=== PAGE EXTRACT ===
»»

Public Letter

Transparency about Third-Party AI Evaluations

Independent evaluations are becoming increasingly central to AI governance, but relying on a third party to carry out an evaluation does not on its own ensure quality or impartiality. When third parties publish evaluation results intending to provide independent accountability about a particular system, they should be able to demonstrate that they were able to exercise independent judgment, had sufficient access to the systems they assessed, and that they acted transparently. Doing so will both increase trust in their work and to advance the independent evaluation ecosystem overall. This includes disclosing at least:

  1. The methods used, and whether the evaluator controlled them. To build trust and facilitate independent review, evaluators should use state-of-the-art methods, and they should be transparent about those methods and how they were chosen. Evaluations that seek to validate an AI developer’s own chosen methods have value, but evaluators can provide more robust results when they have freedom to define the evaluation’s scope and methods.
  2. Whether the evaluator had editorial control. The results of an evaluation cannot be treated as genuinely independent if AI providers can edit or suppress findings because they are negative. Providers’ feedback can be valuable, and results should be subject to vigorous disagreement where necessary, but an independent evaluation’s findings should represent the authentic views of the evaluator, without fear of retaliation.

««

=== TASK GOAL ===
According to the public letter on third-party AI evaluations, what kind of methods should evaluators use to build trust and facilitate independent review?

=== DATASET SECTION ===
»»

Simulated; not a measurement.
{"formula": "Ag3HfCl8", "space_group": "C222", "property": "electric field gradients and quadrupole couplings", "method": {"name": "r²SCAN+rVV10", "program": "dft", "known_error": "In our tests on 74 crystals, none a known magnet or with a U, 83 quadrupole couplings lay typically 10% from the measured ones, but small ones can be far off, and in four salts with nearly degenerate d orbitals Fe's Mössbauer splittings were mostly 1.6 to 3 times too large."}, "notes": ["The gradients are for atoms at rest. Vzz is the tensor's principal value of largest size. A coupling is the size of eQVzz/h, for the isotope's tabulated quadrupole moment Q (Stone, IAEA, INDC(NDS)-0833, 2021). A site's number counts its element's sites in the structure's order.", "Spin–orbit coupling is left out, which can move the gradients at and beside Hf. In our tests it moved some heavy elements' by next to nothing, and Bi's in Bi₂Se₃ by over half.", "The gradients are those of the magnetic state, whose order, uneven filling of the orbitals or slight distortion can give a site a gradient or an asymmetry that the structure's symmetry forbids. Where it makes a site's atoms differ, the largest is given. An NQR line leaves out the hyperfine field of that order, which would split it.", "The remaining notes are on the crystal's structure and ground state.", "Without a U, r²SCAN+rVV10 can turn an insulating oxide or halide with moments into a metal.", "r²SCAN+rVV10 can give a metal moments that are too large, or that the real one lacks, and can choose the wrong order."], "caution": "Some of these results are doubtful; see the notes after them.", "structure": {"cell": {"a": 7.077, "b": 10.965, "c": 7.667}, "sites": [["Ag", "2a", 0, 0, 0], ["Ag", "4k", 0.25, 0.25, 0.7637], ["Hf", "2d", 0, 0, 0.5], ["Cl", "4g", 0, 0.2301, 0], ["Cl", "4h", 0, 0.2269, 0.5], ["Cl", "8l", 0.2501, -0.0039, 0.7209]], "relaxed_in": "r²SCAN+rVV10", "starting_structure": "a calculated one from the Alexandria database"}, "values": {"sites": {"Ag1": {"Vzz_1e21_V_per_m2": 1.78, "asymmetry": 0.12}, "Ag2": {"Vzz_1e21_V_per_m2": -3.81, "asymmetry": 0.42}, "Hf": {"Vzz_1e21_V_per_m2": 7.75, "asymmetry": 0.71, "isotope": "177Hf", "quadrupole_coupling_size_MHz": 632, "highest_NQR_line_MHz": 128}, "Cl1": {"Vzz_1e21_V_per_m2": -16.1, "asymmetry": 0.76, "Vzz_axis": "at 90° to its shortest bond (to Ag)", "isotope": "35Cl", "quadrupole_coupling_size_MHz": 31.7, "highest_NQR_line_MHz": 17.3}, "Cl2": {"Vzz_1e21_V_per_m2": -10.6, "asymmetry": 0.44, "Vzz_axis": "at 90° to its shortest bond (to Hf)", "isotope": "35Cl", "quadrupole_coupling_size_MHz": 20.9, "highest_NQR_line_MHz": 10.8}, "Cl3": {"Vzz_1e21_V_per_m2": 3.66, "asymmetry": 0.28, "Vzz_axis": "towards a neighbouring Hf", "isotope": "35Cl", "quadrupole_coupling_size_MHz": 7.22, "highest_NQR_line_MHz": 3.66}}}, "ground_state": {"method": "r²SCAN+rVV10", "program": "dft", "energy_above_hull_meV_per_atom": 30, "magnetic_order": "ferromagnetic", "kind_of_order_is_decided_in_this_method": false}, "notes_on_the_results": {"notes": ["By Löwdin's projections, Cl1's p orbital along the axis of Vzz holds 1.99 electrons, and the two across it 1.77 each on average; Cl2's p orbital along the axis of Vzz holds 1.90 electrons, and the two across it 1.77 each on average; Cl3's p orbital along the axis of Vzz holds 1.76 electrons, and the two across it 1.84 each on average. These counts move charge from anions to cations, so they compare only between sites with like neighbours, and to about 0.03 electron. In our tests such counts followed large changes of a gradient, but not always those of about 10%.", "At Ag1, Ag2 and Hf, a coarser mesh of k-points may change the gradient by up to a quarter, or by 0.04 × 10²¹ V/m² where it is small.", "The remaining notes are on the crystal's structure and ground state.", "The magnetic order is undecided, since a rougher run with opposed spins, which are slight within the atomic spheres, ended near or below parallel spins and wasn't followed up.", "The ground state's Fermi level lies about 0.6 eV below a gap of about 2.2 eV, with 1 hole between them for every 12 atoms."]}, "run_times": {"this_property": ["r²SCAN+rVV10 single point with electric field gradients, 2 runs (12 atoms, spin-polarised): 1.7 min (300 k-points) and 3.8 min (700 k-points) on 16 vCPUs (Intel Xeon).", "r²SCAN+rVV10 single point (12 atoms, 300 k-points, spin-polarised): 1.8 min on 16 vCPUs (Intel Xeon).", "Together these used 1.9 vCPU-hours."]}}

««

=== ANSWER TO THIS TASK ===
Evaluators should use state-of-the-art methods.